The Bush administration is criticizing the U.N. Human Rights Commission for failing to approve resolutions critical of Iran, Zimbabwe and the situation in Chechnya. The United States was excluded from this year's commission session in Geneva for the first time since the founding of the United Nations in 1947.
Officials here are criticizing what they see as the timidity of the rights panel, and vowing more forceful action when the United States makes its expected return to the U.N. body next year.
The United States was voted off the 53-member commission a year ago in a secret ballot that analysts said reflected irritation by some U.S. allies over Bush administration policies on missile defense and global warming, and over U.S. non-payment of dues to the world body.
With the United States left to a behind-the-scenes lobbying role, the U.N. commission did approve a mildly-worded resolution critical of Cuba and a resolution on Sudan that includes a special reporter to monitor conditions there.
But it did not even take up a resolution on rights conditions in China, and State Department spokesman Richard Boucher said the administration is troubled by the panel's failure to condemn serious human rights abuses elsewhere.
Mr. Boucher said, "We remain deeply concerned about the human rights situation in places like Zimbabwe [and] Iran. Disappointed that the members chose not to take action on the Zimbabwe resolution. Again disappointed by the narrow loss on Chechnya. I guess what I would say is that we continue to believe it's important for all nations to stand up in support of human rights. We will do so when we return to the commission, we hope in next year's session.

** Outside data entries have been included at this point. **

Calculated properties

transition-state theory on ωB97M-V//r²SCAN+rVV10 predicts that the reaction O-H* + MoO2Cl2 → O-MoO2Cl* + HCl at a full inhibitor layer of butyltrihydroxysilane (bound by Si(nBu)(OH)3 + OH* → SiC4H11O3* + H2O; 3.6 per nm²) on a-Al2O3 slab with 7.2 surface OH per nm² (A = 1.11 nm², P = 10 Pa) (remark: not checked against measurements; from a constrained structure, not a true saddle; one patch of a glass that a learned potential made; the slab has a lower form; with estimated vibrations) has a log10(k/s⁻¹) from the adsorbed state at 400 °C of 3.8. LAK on r²SCAN geometries gives an O atom (bonded to 2 In and 1 Ga; 3.56 Å from the defect) at interstitial H (charge +1; as a hydroxyl; nearest metals Ga at 2.4 Å, Zn at 2.6 Å, Ga at 2.6 Å, In at 2.7 Å and In at 2.7 Å) in InGaZnO4 (amorphous, quench rate = 270 K/ps) (remark: such values missed their lab check; a learned potential made the glass) an oxygen-17 quadrupolar coupling C_Q of 4.48 MHz. HSE06 on r²SCAN geometries predicts that an O atom (neighbours Ga at 1.91 Å (which has 4 O), In at 2.05 Å (4 O), In at 2.19 Å (5 O); 3.4 Å from the defect) at an O vacancy holding one H (charge 0; as H on metal; the missing O was bonded to 3 In and 1 Ga; nearest metals In at 1.6 Å, Ga at 2.2 Å, In at 2.3 Å, In at 3.3 Å and Ga at 3.6 Å) in amorphous In-Ga oxide (In:Ga = 1:1) (remark: a learned potential made the glass; this form is never the stable one in HSE06) has a s contribution to the local spin moment in the PAW sphere of 0.005 electrons and a p-orbital spin population in the atom's PAW sphere of 0.056 electrons. r²SCAN predicts that interstitial H in zinc-blende AlAs in F-43m (charge -1, C2v symmetry, local vibrational mode: the 4th highest of 4, mostly of atoms other than the defect's H, in a phonon gap) (remark: the cell may be too small) has a proportion of the vibrational mode's kinetic energy carried by an Al neighbour 1.85 Å away from the H of the defect (greater share of 2 such neighbours) of 0.44, a kinetic energy distribution (KED) fraction for the more weakly contributing of 2 Al atoms located 1.85 Å from the defect H of 0.30 and a mode KE fraction on one nearby As of 0.06. HSE06 on r²SCAN geometries gives a Ga atom (with a share of the trapped electrons; neighbours O at 1.94, 1.97, 2.01 and 2.02 Å; nearest metal In at 2.77 Å; 4.69 Å from the defect) at interstitial H (charge -1; as a hydroxyl; nearest metals In at 2.6 Å, In at 2.6 Å, Zn at 2.7 Å, In at 2.8 Å and In at 2.8 Å) in amorphous In-Ga-Zn oxide (In:Ga:Zn = 4:1:1) (remark: such values missed their lab check; a learned potential made the glass; metals trap two of the electrons, and in HSE06 such forms are almost never as stable as charge +1) a ⁷¹Ga QCC (C_Q) of 17.4 MHz and an asymmetry parameter of the nuclear quadrupole interaction of 0.29. PBEsol ΔSCF on r²SCAN geometries predicts that N on S's site next to N on S's site in 2H-WS2 in P63/mmc (2H polytype, at the measured lattice, charge 0, atom: S with 3 W at 2.42 to 2.45 Å and 1 N at 2.71 Å, 2.7 Å from the defect) (remark: such values missed their lab check, which had only other elements) has a S 2p core-level shift relative to the perfect crystal of -0.31 eV. r²SCAN+rVV10 gives Mo_5 supported on α-cristobalite SiO2(101) with Si-CH3 groups at a coverage of 4.9 nm⁻² (most stable three-dimensional or standing geometry) a shortest Mo-Mo bond length in the cluster of 2.21 Å, a closest contact with a surface H atom of 1.98 Å, a net Bader charge of the cluster of 0.32 e, a Hirshfeld net spin population N↑ − N↓ of the cluster of 0.0 Bohr magnetons and an energy to detach the cluster from the support with its shape held frozen (positive if bound) of 1.77 eV. PBE0-D3(BJ) gives gaseous InCl2Br a dipole moment of 0.53 D, an E_HOMO of -8.96 eV, a computed E_gap (HOMO-LUMO) of 6.02 eV, a ZPVE of 7.6 kJ mol⁻¹, a S°(298 K) of 355 J/(mol K) and a harmonic ν̃ of the most intense IR band of 392 cm^-1. CCSD(T)//ωB97X-D3(BJ) predicts that the EI fragmentation InCl2(NH2) + e⁻ → [NH2]⁺ + InCl2 + 2e⁻ (gas phase) (remark: not checked against measurements) has a thermochemical onset at 0 K of 14.10 eV. RPBE//rev-vdW-DF2 predicts that the reaction SiH3Cl* → SiH3* + Cl* on Si-terminated C54-TiSi2(111) (remark: a pose with a barely broken bond is lower; the reactant is unbound in this method, so this means little) has an activation energy from the adsorbed reactant of 0.48 eV. transition-state theory on r²SCAN-D4//PBE0-D3(BJ) gives the gas-phase reaction ZnHI → Zn + HI (remark: not checked against measurements) a log10(k∞/s⁻¹) at 200 °C of -12.6, a log10(k∞/s⁻¹) at 300 °C of -7.9 and a log10(k∞/s⁻¹) at 400 °C of -4.6. r²SCAN+rVV10 predicts that a single Al atom adsorbed on bare Si(100) in the p(2×2) asymmetric-dimer reconstruction (remark: this method missed its lab check on barriers; may depend on the cell and k-mesh) has a surface migration energy by the hopping mechanism, easiest direction of 0.299 eV. optB88-vdW//rev-vdW-DF2 gives the reaction O2* → 2 O* on Ru(0001) precovered with 1.3 dmbd per nm² (1.59 nm² cell, dmbd: 2,3-dimethylbutadiene) (remark: the same calculation in rev-vdW-DF2 missed its lab check on clean surfaces' barriers; any barrier to entering the layer is left out) a TS energy vs. gas-phase reactant of -2.36 eV. transition-state theory on r²SCAN+rVV10 predicts that ethanol adsorbed on bare Co(0001) slab (0.84 nm² of surface per supercell) has a molecular desorption activation energy from the local Arrhenius slope at 250 °C of 0.68 eV, a log10 of the prefactor of molecular desorption in s⁻¹ at 250 °C of 16.1, a common logarithm of k_des in s⁻¹ for the molecularly adsorbed species leaving intact at 150 °C of 8.0, a common logarithm of k_des in s⁻¹ for the molecularly adsorbed species leaving intact at 250 °C of 9.5, a common logarithm of k_des in s⁻¹ for the molecularly adsorbed species leaving intact at 350 °C of 10.6 and a common logarithm of k_des in s⁻¹ for the molecularly adsorbed species leaving intact at 450 °C of 11.3. r²SCAN predicts that Cl at the Mo/β-Si3N4 coincidence phase boundary, (110) plane of Mo against (0001) plane of β-Si3N4 (area per solute 1.05 nm², supercell with 15:2 surface cells, rotation angle 19.5°, in-plane strains in Si3N4 of 3.6% and 1.5%) (remark: this method missed its lab check; an idealized interface, with no sites tried inside the Si3N4; the fracture surfaces are metastable; includes a transfer of charge that parted faces wouldn't have) has a Rice-Wang ΔW_sep per solute, solute retained on the cleaved Si3N4 surface (< 0 embrittling) of -2.68 eV and a solute-induced change in the work of separation per unit area, with the solute left on the Si3N4 fracture surface of -0.41 J/m2. HSE06 on r²SCAN geometries predicts that a Ga atom (bonded to 5 O; 3.72 Å from the defect) at interstitial H (charge -1; as a hydroxyl; nearest metals Ga at 2.4 Å, In at 2.5 Å, Ga at 3.0 Å, In at 3.3 Å and Ga at 3.3 Å) in amorphous In-Ga-Zn-O (In:Ga:Zn = 1:2:1) (remark: such values missed their lab check; a learned potential made the glass; metals trap two of the electrons, and in HSE06 such forms are almost never as stable as charge +1; includes a lasting rearrangement of the glass) has a ⁷¹Ga QCC (C_Q) of -22.6 MHz.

Computed values

ordered Si1.5Ge0.5C [Imm2, No. 44] | DFT-PBEsol | volume 13.0 Å³ per atom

{"formula": "monoclinic hafnium oxide", "sg": "No. 14", "case": "substitutional silicon impurity at the hafnium site, total spin moment of 1 μB in the -1 charge state and 0 μB in the -2 charge state", "xc": "HISS", "remark": "such values missed their lab check", "vertical electron photoionization energy of the defect in charge state -2 [eV]": 2.13}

* gas-phase dissociative ionization e⁻ + MoCl(NCMe) → MoCl + MeCN⁺ + 2 e⁻, NCMe: acetonitrile: PBE0-D3(BJ)//ωB97X-D3(BJ) (remark: not checked against measurements; a ground state's spin is unsure) minimum energy thermochemically required for the reaction at 0 K 13.27 eV
* amorphous In-Ga-Zn-O (In:Ga:Zn = 1:1:2), In atom (with a share of the trapped electrons; neighbours O at 2.12, 2.16, 2.19 and 2.48 Å; nearest metal Zn at 2.58 Å; 1.81 Å from the defect) at an O vacancy (charge 0; the missing O was bonded to 3 In and 1 Zn; nearest metals In at 1.8 Å, Zn at 1.8 Å, In at 2.2 Å, In at 2.9 Å and Zn at 3.7 Å): DFT-r2SCAN (remark: such values missed their lab check, which had only other elements; a learned potential made the glass) quadrupole coupling constant C_Q of ¹¹⁵In -313 MHz, asymmetry parameter of the nuclear quadrupole interaction 0.08
* CH3C(NH)NH2 adsorbed on the Al/Co termination of CoAl(110): detailed balance with unit sticking on rev-vdW-DF2 (remark: this method missed its lab check on binding energies) log10 of the thermal desorption rate constant k_des in s⁻¹ at 200 °C 0.9, log10 of the thermal desorption rate constant k_des in s⁻¹ at 300 °C 4.1, log10 of the thermal desorption rate constant k_des in s⁻¹ at 400 °C 6.3
* the reaction Ru(acac)3* + O* → Ru(CH3C(O)CHC(CH2)O)(acac)2* + OH* on Ru(0001), acac: acetylacetonate: optB88-vdW//rev-vdW-DF2 (remark: the same calculation in rev-vdW-DF2 missed its lab check; an adsorbed state has a lower form, perhaps behind a barrier; the barrier may be too low, as DFT didn't follow the whole path) reaction barrier referenced to the separately adsorbed reactants 1.11 eV
* amorphous In-Ga-Zn oxide (In:Ga:Zn = 5:1:6), O atom (neighbours Zn at 1.97 Å (which has 4 O), Zn at 2.02 Å (4 O), In at 2.11 Å (5 O), Zn at 2.12 Å (5 O)), defect-free, quenched sample 1, 1 eV broadening, energy scale calibrated to ZnO's measured peak: r2SCAN with half a core hole (remark: not checked against measurements; a learned potential made the glass) X-ray absorption cross-section σ at O K-edge peak 1 of 3 1.05 Mb, σ_abs at O K-edge peak 2 of 3 1.02 Mb, oxygen K-edge X-ray absorption cross section at peak 3 of 3 0.80 Mb
* dissociation step *CHCC → *CH + *C2 on the Al-terminated (001) facet of theta-phase CuAl2: harmonic transition-state theory on RPBE//rev-vdW-DF2 (remark: the surface itself rearranges) log₁₀ of the forward rate constant kf (s⁻¹) at 200 °C -2.3, log₁₀ of the forward rate constant kf (s⁻¹) at 300 °C 0.4, log₁₀ of the forward rate constant kf (s⁻¹) at 400 °C 2.2
* gaseous TiCl, name: titanium monochloride: B2GP-PLYP-D3(BJ)//ωB97X-D3(BJ) (remark: not checked against measurements) adiabatic ionization energy 6.96 eV, EA (vertical) 1.06 eV, AEA 1.13 eV, VDE of the anion 1.18 eV
* hexagonal Al3Y in P6_3/mmc, stoichiometric compound: RPBE + transition-state theory with r2SCAN vibrations (remark: the same calculation in r2SCAN missed its lab check on diffusion in compounds; a lower path may exist) activation energy for net-transport (non-tracer) diffusion of Y in the basal plane at 300 °C 4.89 eV, log10 D of Y (D in cm²/s, net transport, not tracer) at 100 °C, perpendicular to the c axis -63.7, log10 D of Y (D in cm²/s, net transport, not tracer) at 300 °C, perpendicular to the c axis -40.7, log10 D of Y (D in cm²/s, net transport, not tracer) at 400 °C, perpendicular to the c axis -34.3
* bare, unpassivated (110) RuAl, O atom (bonded to C; one of 3 alike) of intact adsorbed Mo(CO)6, areal coverage of 1.00 per square nanometer: RPBE ΔSCF on r2SCAN+rVV10 geometries (remark: not checked against measurements; at best metastable, as a reacted form is lower; a charge-transfer final state, so the main line may lie higher) shift in oxygen 1s binding energy, referred to the vacuum level by adding the adsorbate-free surface's work function, from that of oxygen bonded to carbon in molybdenum hexacarbonyl vapor -2.52 eV
* wurtzite CdSe, substitutional Ag impurity at the Cd site: r2SCAN+rVV10 Bader charge of the Ag atom in charge state -1 0.31 e
* α-quartz SiO2 in P3_221, complex of a substitutional Ge impurity at the Si site and interstitial F, spin-1/2 center with charge 0 and roughly C1 symmetry: DFT-HSE06 (remark: HSE06, which gave the structure, may spread the hole too far) combined contribution of all fluorine atoms to the net spin magnetisation 0.23 electrons, combined contribution of all germanium atoms to the net spin magnetisation -0.01 electrons, combined contribution of all oxygen atoms to the net spin magnetisation 0.79 electrons, combined contribution of all silicon atoms to the net spin magnetisation -0.01 electrons
* shorted metal-ferroelectric-metal structure of Pca2_1 Hf0.5Zr0.5O2(001) with W(110) as top and bottom electrodes, t = 8 cation layers, ordered alloy, bcc W strained to film, monodomain, abrupt interfaces, P = 0 for cubic fluorite, +1/2 O per outermost cation at top interface, P up (toward top): HSE06 band edges on the r2SCAN+rVV10 line-up (remark: this method missed its lab check) electron Schottky barrier height with polarization pointing away from the interface 1.96 eV, n-type Schottky barrier with polarisation pointing towards the interface 1.83 eV, p-type Schottky barrier with polarisation pointing away from the interface 3.82 eV, hole SBH at the interface on the head side of the polarization vector 3.94 eV
* an isolated pair of neutral Ga and Kr atoms, lowest electronic state found, head-on collision, by centre-of-mass energy: scalar-relativistic ωB97M-V (remark: not checked against measurements) distance of closest approach at 1000 eV 0.603 angstrom, distance of closest approach at 3000 eV 0.4188 angstrom
* amorphous InGaZnO4 of low density (5.24 g/cm³), O atom (bonded to 1 In and 3 Zn at 1.92 to 2.07 Å), defect-free, quenched sample 3: LAK on r2SCAN geometries (remark: such values missed their lab check; a learned potential made the glass) C_Q(¹⁷O) 1.43 MHz
* periclase (MgO), interstitial H: r2SCAN with HSE06 band edges zero-phonon line energy E_ZPL for capture of a hole by the defect with charge -1 4.35 eV, Franck–Condon shift for hole capture at charge -1 1.91 eV, mean phonon energy Eph for capture of a hole by the -1 charge state 66 meV, lower bound on the Huang–Rhys factor S for hole capture in charge state -1 29.0, classical activation barrier to radiationless hole capture at a centre of charge -1 0.78 eV, free-to-bound emission linewidth at 300 K (hole capture in charge state -1) 0.90 eV
* gas-phase dissociative ionization e⁻ + SiF4(PMe3) → SiF3(PMe3)⁺ + F + 2 e⁻: B2GP-PLYP-D3(BJ)//ωB97X-D3(BJ) (remark: not checked against measurements) minimum energy thermochemically required for the reaction at 0 K 11.28 eV
* removal of NSi2H6 from gaseous SiH3(NSi2H6) to leave SiH3: ωB97M-V//ωB97X-D3(BJ) (remark: not checked against measurements) bond strength (BDE, 0 K) 4.68 eV
* bare Mo(110) surface, reaction C5H13O2Si* → C3H7* + C2H6O2Si* at a full inhibitor layer of trimethoxy(propyl)silane (bound by Si(nPr)(OMe)3 → SiC5H13O2* + CH2O* + ½ H2; 2.0 per nm²), A = 1.54 nm² per cell: transition-state theory on r2SCAN+rVV10 (remark: this method missed its lab check on layers' densities and losses; a higher saddle may lie on the way; other bonds change too; the products may lie far above their lowest places) log10 of the reverse rate constant in s⁻¹ at 250 °C 7.6
* OH- and H-passivated Si(100)-2×1 (one of each per dimer, OH lining one side of the row and H the other), B atom (in BCl2; bonded to 2 Cl, and to O of the surface) of reacted BCl3 (split into BCl2HO (with OH from the slab, with no bond to the surface) and Cl (on Si)), areal coverage of 0.85 per square nanometer: PBEsol ΔSCF on r2SCAN+rVV10 geometries (remark: its lab check passed, but had no case like this; other products may be lower) EB(B 1s) (adsorbate-free surface E_vac = 0, calibrated to one experimental line) 197.46 eV
* gas-phase reaction CH3CHCO → CH3CH + CO: optB88-vdW//PBE0-D3(BJ) (remark: not checked against measurements) ΔHr(T = 298 K) 328.9 kJ mol⁻¹
* wurtzite GaN with Ca on 25% of the cation sites and Ta on 12.5% of the cation sites, stress-free, one quasi-random Ga30Ca12Ta6N48 cell: r2SCAN+rVV10 (remark: not checked against measurements) lattice constant a 3.354 angstrom, unit-cell edge c 5.404 angstrom
* Rh(CH3)Cl2/Rh(111): rev-vdW-DF2 Bader charge on the adsorbate (net) -0.46 e, ΔΦ upon adsorption (1 adsorbate per 1.01 nm²) -0.37 eV, highest-frequency harmonic mode of the adsorbate 3052 1/cm
* monoclinic Ca5Au4 in P2_1/c, DFT-r2SCAN optimised structure, c0 < a0 < b0: DFT-r2SCAN vF (Fermi-surface average) 4.33 ×10⁵ m/s
* gas-phase dissociative ionization e⁻ + Ag(MeCp) → Ag + MeCp⁺ + 2 e⁻: ωB97M-V//ωB97X-D3(BJ) (remark: not checked against measurements; a ground state's spin is unsure) minimum energy thermochemically required for the reaction at 0 K 9.43 eV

The commission earlier Monday ended an 18-year-old tradition of criticizing the human rights performance of Iran's Islamic government when it voted down a resolution to that effect from the European Union.
Mr. Boucher said the administration applauds those countries "that did stand up" for human rights and democracy in Geneva, and a senior official here said the results of this year's meeting show the importance of having an active defender of human rights like the United States on the commission.
Administration officials say the United States is assured of a seat on the commission next year after negotiating a deal in March giving it a place on a four-nation slate reserved mainly for West European countries.